Imagining a Better Integration Testing Tool

I might be building out a new integration testing library named “Bobcat”, but mostly I just think that bobcats are cool. Scary looking though when you see them in the wild. They came back to the area where I grew up when the wild turkey population recovered in the 80’s/90’s.

Let’s say that you’re good at writing testable code, and you’re able to write isolated unit tests for the mass majority of your domain logic and much of your coordination workflow type of logic as well. Great, but that still leaves you with the need to write some type of integration test suite and maybe even some modicum of end to end tests through *shudder* Playwright, Selenium, or Cypress.io — not that I’m saying that those tools are bad per se, but that the technical challenge and overhead for succeeding with those tools can be through the roof.

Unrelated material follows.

1.735, "O137": 1.793, "O233": 1.814, "O144": 1.819}, "iao_charge": 1.06, "Ga 2p shift, eV": {"HSE06": 0.63, "r²SCAN": 0.63, "PBEsol": 0.56}, "parts_of_PBEsol's_shift_eV": {"initial_state": 0.94, "final_state": -0.38}, "change_eV": {"HSE06": 0.84, "r²SCAN": 0.8, "PBEsol": 0.71}, "parts_of_PBEsol's_change_eV": {"initial_state": 1.02, "final_state": -0.31}}, {"atom": "Ga57", "which": "bonded to the added H", "place": "0.5 Å into the β-Ga₂O₃ from interface 1", "bonds_angstrom": {"H271": 1.745, "O136": 1.791, "O266": 1.817, "O150": 1.829}, "iao_charge": 1.07, "Ga 2p shift, eV": {"HSE06": 0.67, "r²SCAN": 0.67, "PBEsol": 0.61}, "parts_of_PBEsol's_shift_eV": {"initial_state": 0.98, "final_state": -0.37}, "change_eV": {"HSE06": 0.84, "r²SCAN": 0.8, "PBEsol": 0.71}, "parts_of_PBEsol's_change_eV": {"initial_state": 1.02, "final_state": -0.31}}], "near_atoms_angstrom": {"H271": [0.0, 0.0, 0.0], "Ga56": [1.58, 0.58, 0.42], "Ga57": [-0.59, -1.56, 0.51], "Ga47": [-1.3, 1.37, -1.41], "O233": [1.39, 0.68, 2.22], "O136": [0.54, -2.69, -0.3], "O266": [-0.73, -1.35, 2.31], "O255": [-1.34, 1.43, 1.97], "O137": [2.71, -0.59, -0.34], "O105": [-1.73, -0.29, -2.23], "O103": [0.37, 1.75, -2.21], "O99": [1.04, -1.05, -2.49], "O150": [-2.27, -1.93, -0.1], "O144": [2.02, 2.26, -0.1], "O129": [-2.9, 0.92, -0.26], "O121": [-0.77, 2.98, -0.23], "Al152": [-0.38, 0.41, 3.18]}, "PBEsol's initial-state changes of the near atoms' lines, with no hole, eV": {"Ga56 2p": 1.02, "Ga57 2p": 1.02, "Ga47 2p": 0.82, "O233 1s": 0.41, "O136 1s": 0.47, "O266 1s": 0.45, "O255 1s": 0.4, "O137 1s": 0.45, "O105 1s": 0.58, "O103 1s": 0.6, "O99 1s": 0.36, "O150 1s": 0.41, "O144 1s": 0.41, "O129 1s": 0.53, "O121 1s": 0.51, "Al152 2p": 0.23}}], "agreement_of_the_functionals_on_the_changes": {"margin": 0.1, "all methods": {"on_each_atom's_sign": {"agree": 6, "disagree": 0}, "on_each_pair's_order": {"agree": 13, "disagree": 0, "too_close_to_tell": 2}}, "r²SCAN against HSE06": {"on_each_atom's_sign": {"agree": 6, "disagree": 0}, "on_each_pair's_order": {"agree": 13, "disagree": 0, "too_close_to_tell": 2}, "mean_difference": -0.0367, "mean_absolute_difference_as_percent_of_the_mean_size": 3.1, "mean_absolute_difference_in_changes_between_atoms_as_percent_of_their_mean_size": 2.2}, "PBEsol against HSE06": {"on_each_atom's_sign": {"agree": 6, "disagree": 0}, "on_each_pair's_order": {"agree": 13, "disagree": 0, "too_close_to_tell": 2}, "mean_difference": -0.135, "mean_absolute_difference_as_percent_of_the_mean_size": 11.6, "mean_absolute_difference_in_changes_between_atoms_as_percent_of_their_mean_size": 8.2}}, "median minutes for one hole on 32 CPUs, with each functional starting from the last one's orbitals": {"PBEsol": 4.8, "r²SCAN": 5.9, "HSE06": 34.5}, "run_times": ["single points of the ground state in VASP, in PBEsol, then r²SCAN, then HSE06, 3 runs (270 atoms): 3,352 to 5,700 s each on 32 vCPUs (AMD EPYC, Intel Xeon).", "single points with a core hole in VASP, in PBEsol, then r²SCAN, then HSE06, 16 runs (270 atoms): 2,154 to 4,370 s each on 32 vCPUs (AMD EPYC, Intel Xeon)."]}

Right now I’m in a spot where the mass majority of the testing for Marten and Wolverine are integration tests of one sort or another that involve databases and message brokers. Most of these tests behave just fine, as Marten especially is well suited for integration testing and I’ve invested in some helpful integration test support helpers built directly into Wolverine itself. Cool, but, um, there’s embarrassingly enough a significant number of “blinking” tests (unreliable automated tests) in Marten and far more in Wolverine. Moreover, there’s a number of other tests that behave perfectly on my high powered development box, but blink in continuous integration test runs.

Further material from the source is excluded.